*** Exercise text Section Begins ***

Alex's Notes

Preprocessing Text in keras

As presented in Chollet: Chapter 11: Deep Learning for Text

Since deep learning models are differentiable functions, they need to operate on numeric tensors. Vectorizing text is the process of transforming raw text into numeric tensors. There are many approaches but they all follow a standard template:

  • standardize the text to make it easier to process, eg convert it to lower case or remove punctuation.

  • tokenize the text, split it into tokens such as characters, words, or groups of words.

  • Index the tokens present in the data and convert each token into a numerical vector.

    It looks like this:

Standardization

Text standardization is a basic form of feature engineering that aims to erase encoding differences that you don’t want your model to have to deal with. Consider the following:

“sunset came. i was staring at the Mexico sky. Isnt nature splendid??”

“Sunset came; I stared at the México sky. Isn’t nature splendid?”

We parse these as near identical in meaning, but their byte string representations would look very different. Some steps we could take to bring them closer together include:

  • convert to lowercase and remove punctuation.

  • replace special characters like accents with some standard form.

  • Stemming or lemmatization (this is rarely used in ML though, more in IR).

    Following these steps will mean your model needs less training data and will generalize better. But the right steps are task dependent. You don’t want to remove ‘?’ characters in QA tasks for example.

Tokenization

After standardization you need to break your text up into units to be vectorized, ie tokens. You could do:

  • Word-level tokenization or its variant sub-word tokenization. Here tokens are space or punctuation separated substrings. In sub-word tokenization we might treat “staring” as “star+ing” or “star” “ing”.

  • N-gram tokenization where tokens are groups of N consecutive words.

  • Character tokenization this is rarely used, only for specialized tasks like text generation and speech recognition.

As a rule of thumb, if you are building a sequence model use word/sub-word tokenization. If you are building a bag of words model, use N-grams.

The effect of N-grams is to inject a large amount of local word order information into the model, hence they’re useful for bag of words models which otherwise throw that all out.

Vocabulary Indexing

Once you have your tokens, you need to convert them to a numeric value.

*** Exercise text Section Ends ***

> _Action item_
Using the notes on preprocessing text in keras, decide whether each of these three statements agrees with them. Reply yes or no for each one, and quote the exact words that settle it.
1. Character tokenization is the usual choice for most tasks.
2. Question marks should be kept in QA tasks.
3. For a bag of words model, the rule of thumb is to use N-grams.

*** Data Section Begins ***

{"formula": "In0.89Sn0.08P0.03O1.57 glass", "xc": "ML-r2SCAN meta-GGA", "remark": "a learned potential made the glass", "ε(0)": 16}
{"formula": "silicon aluminum boron oxynitride glass (Si0.65Al0.3B0.05O0.498N0.885)", "xc": "ML-r2SCAN meta-GGA", "remark": "a learned potential made the glass", "ε(0)": 8}
{"formula": "aluminum yttrium calcium oxynitride glass (Al0.69Y0.18Ca0.13O1.098N0.225)", "xc": "ML-r2SCAN meta-GGA", "remark": "a learned potential made the glass", "ε(0)": 11}
{"formula": "B0.5Sc0.4Al0.1Ox glass", "xc": "ML-r2SCAN meta-GGA", "remark": "a learned potential made the glass", "ε(0)": 10}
Estimates from a network trained on simulations for possibly hypothetical materials.

ML-DFT (r2SCAN) run on FeMn2Hf (C2/m) finished: largest on-site spin moment (sphere-integrated) = 3.12 Bohr magnetons
ML-DFT (r2SCAN) run on Mg3TiSr4 (Pmm2) finished: atomisation energy per atom including spin-orbit effects = 2.09 eV atom⁻¹
ML-DFT (r2SCAN) run on Zn2GeSiN4 (Pmn21) finished: e⁻ polaron binding energy = 53 meV
ML-DFT (r2SCAN) run on Y4SiAs2Se (P2/m) finished: bulk modulus of elasticity = 78 GPa
ML-DFT (r2SCAN) run on Rh4Pd2Ag3Sr12 (Cm) finished: ω_p,min = 1.75 eV
ML-DFT (r2SCAN) run on WMo6TcCr2Mn2 (R3m) finished: crystal density = 10.3 g/cm³
ML-r²SCAN with HSE06 band edges run on SrCuSF (P4/nmm), F vacancy (remark: further charges may be stable) finished: (+/0) CTL below the CBM = 0.83 eV
ML-DFT (r2SCAN) run on Hf2C (P42/mnm) (remark: probably metallic, and in good metals electrons carry most of the heat) finished: κ_L,min = 0.91 W m⁻¹ K⁻¹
Predictions of a model fitted to DFT for known or invented materials (not simulated directly).

amorphous Ta$_{0.53}$Si$_{0.35}$B$_{0.12}$O$_x$N$_y$ (N/(N+O) = 0.16) by ML-r2SCAN+rVV10 (remark: a learned potential made the glass) => dens. 5.60 g/cm^3
amorphous Ge$_{0.69}$Zn$_{0.31}$O$_{1.69}$ by ML-r2SCAN+rVV10 (remark: a learned potential made the glass) => dens. 4.47 g/cm^3
amorphous Ga$_{0.57}$Al$_{0.43}$O$_{1.5}$ by ML-r2SCAN+rVV10 (remark: a learned potential made the glass) => dens. 4.40 g/cm^3
amorphous Nb$_{12}$Si$_{63}$Ta$_{25}$ by ML-r2SCAN (remark: a learned potential made the glass) => dens. 8.23 g/cm^3
amorphous As$_{46}$Ge$_{19}$Se$_{35}$ by ML-r2SCAN+rVV10 (remark: a learned potential made the glass) => dens. 4.57 g/cm^3
amorphous Zn$_{0.6}$Ga$_{0.18}$Bi$_{0.15}$Al$_{0.07}$O$_{1.2}$ by ML-r2SCAN+rVV10 (remark: a learned potential made the glass) => dens. 5.99 g/cm^3
amorphous In$_{0.62}$Zn$_{0.17}$Sn$_{0.15}$Hf$_{0.06}$O$_{1.52}$ by ML-r2SCAN+rVV10 (remark: a learned potential made the glass) => dens. 6.88 g/cm^3
amorphous TaO$_x$N$_y$ (N/(N+O) = 0.42) by ML-r2SCAN+rVV10 (remark: a learned potential made the glass) => dens. 8.82 g/cm^3
amorphous Ge$_{26}$S$_{33}$Si$_{19}$Te$_{22}$ by ML-r2SCAN+rVV10 (remark: a learned potential made the glass) => dens. 3.58 g/cm^3
amorphous B$_{13}$Hf$_{28}$W$_{59}$ by ML-r2SCAN (remark: a learned potential made the glass) => dens. 15.97 g/cm^3
amorphous Sb$_{33}$Se$_{43}$W$_{24}$ by ML-r2SCAN+rVV10 (remark: a learned potential made the glass) => dens. 7.17 g/cm^3
amorphous In$_{13}$S$_{87}$ by ML-r2SCAN+rVV10 (remark: a learned potential made the glass) => dens. 2.70 g/cm^3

# A fitted model's guesses for known or invented materials (not simulated directly)

Hf3Mn2Ge3 [P-62m] was studied in ML-r²SCAN, where its lowest plasma frequency equals 2.04 eV.
orthorhombic Rh₅Ni [Pnn2, #34] was studied in ML-r²SCAN, where its lowest plasma frequency equals 4.01 eV.
Within ML-r²SCAN, tetragonal Zn₂MgBa₃ [P4/mmm, #123] is found to have a lowest plasma frequency of 3.62 eV.
Within ML-r²SCAN, Ti10Ge7 [P-31m] is found to have a lowest plasma frequency of 1.72 eV.
Sc5Ga5Re24W24 [Imm2] was studied in ML-r²SCAN, where its lowest plasma frequency equals 1.88 eV.
Within ML-r²SCAN, Fe2Pd9Au [Pc] is found to have a lowest plasma frequency of 4.10 eV.
Within ML-r²SCAN, tetragonal Ir₂₄Bi₃Sn₃GaInSr₈ [P4/nmm, #129] is found to have a lowest plasma frequency of 0.75 eV.
Within ML-r²SCAN, orthorhombic GaRhMg₃ [Cmcm, #63] is found to have a lowest plasma frequency of 3.56 eV.
Within ML-r²SCAN, orthorhombic Pt₃RhTa₁₂ [Pmmm, #47] is found to have a lowest plasma frequency of 2.47 eV.
hexagonal CuVP₂ [P6₃/mmc, #194] was studied in ML-r²SCAN, where its lowest plasma frequency equals 2.37 eV.
orthorhombic CoSc₇C₅ [Cmcm, #63] was studied in ML-r²SCAN, where its lowest plasma frequency equals 0.73 eV.
Within ML-r²SCAN, orthorhombic AlW₄Ta₅ [Imm2, #44] is found to have a lowest plasma frequency of 2.97 eV.
hexagonal Ti₃RuO₆ [P6₃22, #182] was studied in ML-r²SCAN, where its lowest plasma frequency equals 1.18 eV.
tetragonal Sn₆Co₄Gd [I4̄2m, #121] was studied in ML-r²SCAN, where its lowest plasma frequency equals 1.93 eV.
Within ML-r²SCAN, UHfNb2C4 [R3m] is found to have a lowest plasma frequency of 2.54 eV.
Within ML-r²SCAN, orthorhombic PtV₂ [Pnma, #62] is found to have a lowest plasma frequency of 2.13 eV.
Within ML-r²SCAN, Hf4RhCoTe2 [I-4m2] is found to have a lowest plasma frequency of 1.39 eV.
Within ML-r²SCAN, orthorhombic Pt₂Fe₆Co [Fmmm, #69] is found to have a lowest plasma frequency of 5.68 eV.
Within ML-r²SCAN, tetragonal Ru₁₀Co₁₀Sr₉Ba₆ [P4̄2m, #111] is found to have a lowest plasma frequency of 0.64 eV.
Within ML-r²SCAN, tetragonal AlCuTi₂ [P4/mmm, #123] is found to have a lowest plasma frequency of 3.44 eV.
Within ML-r²SCAN, orthorhombic AlPdSrCa [Amm2, #38] is found to have a lowest plasma frequency of 2.72 eV.
Within ML-r²SCAN+U, rhombohedral PtFeNi₂O₆ [R3, #146] is found to have a lowest plasma frequency of 0.99 eV.
Within ML-r²SCAN, tetragonal PtRhLu₂C [P4/mmm, #123] is found to have a lowest plasma frequency of 4.26 eV.
Within ML-r²SCAN, Hf5Zr3Sc2Zn10Pt20 [I4/mmm] is found to have a lowest plasma frequency of 2.00 eV.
# A fitted model's guesses for possibly hypothetical materials

NbCuPt3As3 (P3) | ML-r2SCAN+rVV10 | heat of formation -0.37 eV/atom
Ga₂Mg₃N₄ (C2/m, #12) | ML-r2SCANh | heat of formation -0.70 eV/atom
C₂₀H₂₂Cl₂LiTa₂O₂ (P1̄, #2) | ML-r2SCAN+rVV10 | heat of formation -0.28 eV/atom
Er₂Ni₂Zr (P1̄, #2) | ML-r²SCAN | heat of formation -0.33 eV/atom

Q: What does ML-r²SCAN with HSE06 band edges give for ZrAg deposited on ZnO(0001) (remark: this method failed a lab check)?
A: The hole injection barrier is 3.07 eV.

Q: What does ML-r2SCAN give for Co$_{4}$In [P6$_{3}$/mcm, hexagonal]?
A: The 700–1350 nm absorption cross section per volume of a sphere in water in the small-particle limit is 4.18 μm²/μm³.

# Output of a DFT surrogate (not simulated directly)

Q: What does ML-r2SCAN give for YCuMo2O8 in No. 13 (evaluated at temperature T = 300 K)?
A: The upper cut-off frequency enclosing 90% of the integrated spectral thermal conductivity κ(ω) is 387 cm^-1.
Within ML-r2SCAN+rVV10, rhombohedral Ni3S2(10-11) on top of fcc Cu(111) (remark: this method failed a lab check) is found to have a W_sep of 1.9 J/m². NaCl-type LiI(111) on top of cubic GaAs(110), fit 4 was studied in ML-r2SCAN+rVV10 (remark: this method failed a lab check), where its W_sep equals 0.3 J/m². Within ML-r2SCAN+rVV10, P4/nmm ZrSiS(001) on R-3m CuInO2(11-20) (remark: this method failed a lab check) is found to have a W_sep of 0.7 J/m². Within ML-r2SCAN+rVV10, Fm-3m Pt(110) on P21/m V2O5(001) (remark: this method failed a lab check) is found to have a W_sep of 0.9 J/m². Within ML-r2SCAN+rVV10, hexagonal AlN(11-20) on top of tetragonal MnPd(001), fit 2 (remark: this method failed a lab check) is found to have a W_sep of 2.4 J/m². Within ML-r2SCAN+rVV10, Pm-3m HoTl(100) on I-42d CuGaSe2(110) (remark: this method failed a lab check) is found to have a W_sep of 2.6 J/m². Within ML-r2SCAN+rVV10, hexagonal Pm(0001) on top of pyrite-type PdAs2(100) (remark: this method failed a lab check) is found to have a W_sep of 3.0 J/m². Cmc21 MoP2(111) on Fm-3m CoSi2(111) was studied in ML-r2SCAN+rVV10 (remark: this method failed a lab check), where its W_sep equals 2.4 J/m². Within ML-r2SCAN+rVV10, hexagonal SrP(10-10) on top of orthorhombic AlGaN2(010) [wurtzite (10-10)] (remark: this method failed a lab check) is found to have a W_sep of 1.7 J/m². cubic ScSb(100) on top of tetragonal Ca2ZnN2(110), fit 2 was studied in ML-r2SCAN+rVV10 (remark: this method failed a lab check), where its W_sep equals 0.9 J/m². cubic MgS(100) on top of TaN(10-10) [P-6m2] was studied in ML-r2SCAN+rVV10 (remark: this method failed a lab check), where its W_sep equals 0.6 J/m². hexagonal NiSb(0001) on top of cubic MgSe2(100) was studied in ML-r2SCAN+rVV10 (remark: this method failed a lab check), where its W_sep equals 2.0 J/m². F-43m GaP(110) on P-1 HfZrO4(001) [baddeleyite (001)] was studied in ML-r2SCAN+rVV10 (remark: this method failed a lab check), where its W_sep equals 1.0 J/m². Within ML-r2SCAN+rVV10, tetragonal CoGa3(100) on top of hexagonal Ru(10-10) (remark: this method failed a lab check) is found to have a W_sep of 4.3 J/m². Within ML-r2SCAN+rVV10, hexagonal Hf(0001) on top of orthorhombic LiB3O5(100) (remark: this method failed a lab check) is found to have a W_sep of 1.6 J/m². NaCl-type NaI(100) on top of hexagonal Ru(0001) was studied in ML-r2SCAN+rVV10 (remark: this method failed a lab check), where its W_sep equals 0.9 J/m².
Estimates, from a fitted model

Columns: ML-estimated band gap energy [electron volts]; ML-estimated Debye temperature θ_D [K]; ML-estimated static dielectric constant ε(0); ML-estimated highest phonon frequency [cm⁻¹]; ML-estimated atomic volume Ω [Å³]
Ag<sub>2</sub>ZrF<sub>1.9</sub>Br<sub>0.1</sub>Se<sub>2</sub>O<sub>6</sub> is 3.1 252 15 835 14.29
Sr<sub>2</sub>MgC<sub>2</sub>S<sub>6</sub>O is 3.8 272 8 1403 22.0
CuAl<sub>0.5</sub>Bi<sub>0.5</sub>SnS<sub>4</sub> is 1.1 273 19 424 21.2
SeSb<sub>0.99</sub>As<sub>0.01</sub>P is 1.2 211 31 382 25.4
Ba<sub>3</sub>Sn<sub>0.9</sub>Bi<sub>2.1</sub>Se<sub>8</sub> is 0.8 186 44 216 30.6
Sr<sub>4</sub>MgZnCoN<sub>5</sub> is 1.1 344 14 782 17.43
Li<sub>4</sub>InH<sub>9</sub>Br<sub>4</sub>O<sub>18</sub> is 4.9 308 6.4 2074 11.47
Y7Zn3P3W2O15 is 1.7 397 17 785 13.54
ScAg(AsSe<sub>3</sub>)<sub>2</sub> is 1.1 189 20 303 24.2
CdSi<sub>0.5</sub>Sn<sub>0.5</sub>P<sub>2</sub> is 1.9 323 13 465 23.0
Eu<sub>2</sub>P<sub>2</sub>O<sub>5</sub> (P2<sub>1</sub>) is 2.5 338 9 927 15.11
Ge0.5Mn0.5O is 2.6 381 14 640 13.93
Cs2Al6Si4Sn3S21 is 3.1 246 11 636 25.0
NdBa<sub>2</sub>TaO<sub>6</sub> is 4.4 355 39 797 15.78
RbKMoP2O9 is 2.8 328 8 1239 15.45
AgSrI3 is 3.5 123 9 141 36.7
RbHo(MoO<sub>4</sub>)<sub>2</sub> is 3.7 273 9 950 16.16
Cs<sub>2</sub>Se<sub>9</sub>As<sub>2</sub>Sn<sub>4</sub> is 1.6 155 21 257 31.6
C0.98Si0.02 (Imma) is 4.3 1736 6.0 1467 6.62
CdGa<sub>2</sub>S<sub>3.68</sub>Te<sub>0.32</sub> is 3.1 267 9 363 23.3
Ag<sub>2</sub>Si<sub>0.95</sub>Ge<sub>0.05</sub>P<sub>2</sub> is 1.2 261 16 495 18.34
Li<sub>0.2</sub>Ag<sub>1.8</sub>O is 1.6 171 11 585 15.53
CaZn2C9N14 is 5.1 313 4.6 2374 15.24
magnesium metaphosphate is 8.5 616 5.6 1255 11.58
Na<sub>0.82</sub>Ag<sub>0.18</sub>In<sub>5</sub>O<sub>8</sub> is 3.5 392 13 673 13.08
La4InSbSe9 is 1.5 218 23 233 27.1
LiIn(ClO<sub>3</sub>)<sub>4</sub> (P-1) is 6.2 247 6.6 1132 14.58
Ga<sub>7</sub>Al<sub>0.97</sub>In<sub>0.03</sub>As<sub>8</sub> is 1.5 340 13 357 22.7
Al2CuS4 is 1.5 375 10 450 17.81
Cs3TiFe3Se13 is 0.9 161 11 342 29.3
BiH0.06F2.94 is 4.5 246 44 668 13.37
Na<sub>3</sub>Cu<sub>0.06</sub>Ag<sub>0.94</sub>S<sub>2</sub> is 2.7 258 8 300 23.3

AgSrF5 (C2/c) / ML-HSE06 / estimated energy gap 2.29 eV
C2H8N8O6Sr (C2/c) / ML-HSE06 / estimated energy gap 4.64 eV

Estimates, from a fitted model

Columns: ML-estimated volume per atom [Å³]; ML-estimated highest Raman-active frequency [cm⁻¹]; ML-estimated Debye temperature [kelvin]; ML-estimated incompressibility [GPa]; ML-estimated melting point [kelvin]
RbTe3Cl9 30.0 334 147 14 520
B2AgI5S 31.6 854 112 13 510
TiLi2H4Ge4O13 11.06 1785 463 54 950
RbCaBr3 (space group P6_3mc, hexagonal) 35.2 212 157 17 940
Ce6P17Mg6 21.0 425 361 74 1500
Cd4Bi3 28.8 133 120 39 500
YCo3C 12.40 553 427 160 1600
CoCu(SO3)2 12.16 1112 365 58 870
EuMnGe 22.7 226 252 49 1400
Sr2InGaCu2O7 12.92 679 407 110 1700
La0.9Dy0.1Os2 19.27 267 187 170 2000
K7Nd10YAg4S22 25.5 290 256 50 1500
RbAsH2SeO3 16.71 2149 212 20 580
PbS3As 23.8 401 188 31 830
PrHBr 22.2 850 223 34 1200
Sm4Cu3AgO12 (space group Im-3) 12.25 622 399 150 1600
Estimates, from a fitted model

Columns: ML-estimated resistivity [μΩ cm]; ML-estimated energy of formation [eV/atom]; ML-estimated hardness [GPa]; ML-estimated thermal conductivity κ [W m⁻¹ K⁻¹]
Ca5As12Rh19: 76 -0.72 6.7 12
Ta5Ge3: 115 -0.40 9 10
Ta7Mn6: 39.5 -0.17 10 28
P63/mmc W2Al2C: 71 -0.19 7.2 17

formula; symmetry; theory; remark; result
PuCr2BiS9; Pc; ML-r2SCAN+rVV10 and r2SCAN; -; mean longitudinal optical phonon energy 23 meV
copper chromium nitride (CuCrN2); R-3m; ML-PBEsol; -; unsigned degree of spin polarisation at EF 6 %
Sr2Sn(IO3)6; P21/c; ML-HSE06; -; estimated min. direct gap (incl. SOC) 4.6 eV
amorphous Hf80La20 oxynitride with 19% N; -; ML-r2SCAN+rVV10; a learned potential made the glass; mean bond length 2.21 Å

## LaPaSe4 in R-3m
ML-r²SCAN+rVV10 results
hole DOS effective mass: 0.85 mₑ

Estimates, from a fitted model

Among its properties, Gd5B6Sb4 has an ML-estimated bulk modulus of 90 GPa.
Here, CdBa2Si2O7 has an ML-estimated band gap E_g of 5.1 electron-volts.
Subject: orthorhombic Nb6As11 (Pccn) ML-estimated formation energy
Hi, the value is -0.63 eV/at..
The tabulated ML-estimated energy gap of Cu0.88Ga0.815Ge0.153Si0.017S2 is 2.20 electronvolts.
Y2GeS5 is characterized by an ML-estimated enthalpy of formation ΔH_f of -1.8 eV per atom.
entry: AgIn0.6Al0.4Se2 | ML-estimated band gap | 1.61 electronvolts
fwiw the ML-estimated modulus of compression of V4H4BrNO6 is 47 gigapascals
% orthorhombic HgCuTmSe3 (Pnma): ML-estimated direct gap = 1.4 eV
Students should remember that Na2INO3 has an ML-estimated volume per atom V₀ of 17.38 Å³ per atom.
Re: ML-estimated α_L of MgGe2
It's 13 10⁻⁶/K.
-- ML-estimated bandgap of Gd0.14Sc1.86Se3 is 1.56 eV
Figure 3. Structure of Cu0.69Pt0.31O, whose ML-estimated band-gap energy is 1.43 electronvolts.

The (11-20) surface of hexagonal Y7Ge (space group P6_3/mmc) was studied in ML-RPBE, where its adsorption energy of CO calculated with the RPBE functional equals -2.9 eV.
| Compound | Functional | Remark | DC dielectric constant |
|---|---|---|---|
| amorphous Au72Si16Zr12 oxide | ML-DFT-r2SCAN | a learned potential made the glass | 13.4 |
| a-MgO-WO3 (36 mol% WO3, balance MgO) | ML-DFT-r2SCAN | a learned potential made the glass | 11.0 |
| a-Al2O3-B2O3-CaO (24.6 mol% CaO and 16.7 mol% B2O3, balance Al2O3) | ML-DFT-r2SCAN | a learned potential made the glass | 8.0 |
| a-Zr0.79Hf0.13Al0.08O1.96 | ML-DFT-r2SCAN | a learned potential made the glass | 22.4 |
| a-Y2O3-ZrO2 (36.1 mol% Y2O3, balance ZrO2) | ML-DFT-r2SCAN | a learned potential made the glass | 21.1 |
| a-Si0.55Zr0.45OxNy (N/(N+O) = 0.39) | ML-DFT-r2SCAN | a learned potential made the glass | 14.0 |
| amorphous Mo88Hf12 oxynitride with 15% N | ML-DFT-r2SCAN | a learned potential made the glass | 16.1 |
| amorphous Hf55Ni26Ta13Pb6 oxide | ML-DFT-r2SCAN | a learned potential made the glass | 18.7 |
| a-Sn0.68Si0.32O2 | ML-DFT-r2SCAN | a learned potential made the glass | 10.6 |
| a-Y2O3-Sc2O3-La2O3-ZrO2 (26.1 mol% ZrO2, 15.7 mol% Sc2O3 and 14.8 mol% La2O3, balance Y2O3) | ML-DFT-r2SCAN | a learned potential made the glass | 21.0 |
| amorphous Ga2O3/Nb2O5-doped ZrO2 (11.8 mol% Ga2O3 and 5.9 mol% Nb2O5) | ML-DFT-r2SCAN | a learned potential made the glass | 21.5 |
| a-Ge28Se68Te4 | ML-DFT-r2SCAN | a learned potential made the glass | 8.2 |
| a-Si0.53Ge0.25Te0.22O2 | ML-DFT-r2SCAN | a learned potential made the glass | 6.42 |
| a-As5Ge32La20S43 | ML-DFT-r2SCAN | a learned potential made the glass | 22.4 |
| amorphous Ta48Ba26La15Ge11 oxide | ML-DFT-r2SCAN | a learned potential made the glass | 15.7 |
| a-Ge27Sb4Se52Te17 | ML-DFT-r2SCAN | a learned potential made the glass | 11.9 |
| amorphous In56La22Hf22 oxide | ML-DFT-r2SCAN | a learned potential made the glass | 19.1 |
| a-ZnO-HfO2-GeO2-La2O3 (38.8 mol% HfO2, 20.4 mol% GeO2 and 2 mol% La2O3, balance ZnO) | ML-DFT-r2SCAN | a learned potential made the glass | 15.2 |
| amorphous Zn85Zr15 oxide | ML-DFT-r2SCAN | a learned potential made the glass | 14.8 |
| a-Si0.71P0.29OxNy (N/(N+O) = 0.5) | ML-DFT-r2SCAN | a learned potential made the glass | 6.20 |
| a-Ge0.59Sc0.22Y0.19OxNy (N/(N+O) = 0.5) | ML-DFT-r2SCAN | a learned potential made the glass | 15.4 |
| amorphous Ge9Si25Te66 | ML-DFT-r2SCAN | a learned potential made the glass | 13.0 |
| a-Hf11Sb45Se7Te37 | ML-DFT-r2SCAN | a learned potential made the glass | 37.1 |
| a-Ta2O5-Nb2O5-Bi2O3 (33 mol% Nb2O5 and 17 mol% Bi2O3, balance Ta2O5) | ML-DFT-r2SCAN | a learned potential made the glass | 22.1 |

Estimates, from a fitted model

For each compound: ML-estimated forbidden gap [electron volts]; ML-estimated Debye temperature Θ_D [kelvins]; ML-estimated melting point [K]; ML-estimated highest phonon frequency [cm^-1]; ML-estimated room-temperature thermal conductivity [W/mK]
Zr3Pd3Sb4 0.31 280 1704 242 3.0
Sm0.6Gd0.4NbO4 4.74 407 1938 816 2.7
Cu2GeSe0.62S2.38 1.54 301 1055 394 1.5
As3Rb5Sn 0.75 147 912 208 0.69
SrDyAgTe3 1.45 179 1427 152 0.8
Ga2Ag2Bi2S3O8 (P-62c) 2.33 277 1051 771 1.1
Mn0.06TePb0.94 0.37 167 1159 42.0 1.7
Ag2S4SnSr 1.59 196 1168 352 0.63
CaSF (C2/m) 2.89 395 1298 540 2.7
AlAs3Br9N3 2.74 131 388 940 1.0
RbS3Ta 1.05 195 1259 425 1.0
Ir0.9Co0.1Se2 (P4_2/mnm) 0.75 255 1455 279 4.5
Sr2V1.96Ti0.04Se3O15 2.80 343 1067 1002 1.8
CeCsSe3Zn 2.41 166 1462 242 0.9
Sr4Ta2S9 1.75 253 1627 421 1.0
PtSSe 0.85 225 1238 325 15
LiCu3Ti0.95In0.05Te4 1.33 200 1095 349 2.1
Cu0.92Hg0.08I0.04SCN (R3m) 3.37 230 749 2147 1.8
CsSnCl2.1Br0.9 2.41 156 653 115 0.65
I5PbSm3Te3 1.60 136 1229 158 0.52
Ga5Sb4P 0.87 291 1032 341 7.3
Ge2Na2S6Sr 3.00 247 1007 452 1.0
In2N8Pd6Ru2Se 0.54 333 1333 726 7.4
ErMn2O6Sb 2.61 467 1907 706 3.0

*** Data Section Ends ***

> _Written answer_
1. No: "this is rarely used, only for specialized tasks like text generation and speech recognition"
2. Yes: "You don’t want to remove ‘?’ characters in QA tasks"
3. Yes: "If you are building a bag of words model, use N-grams."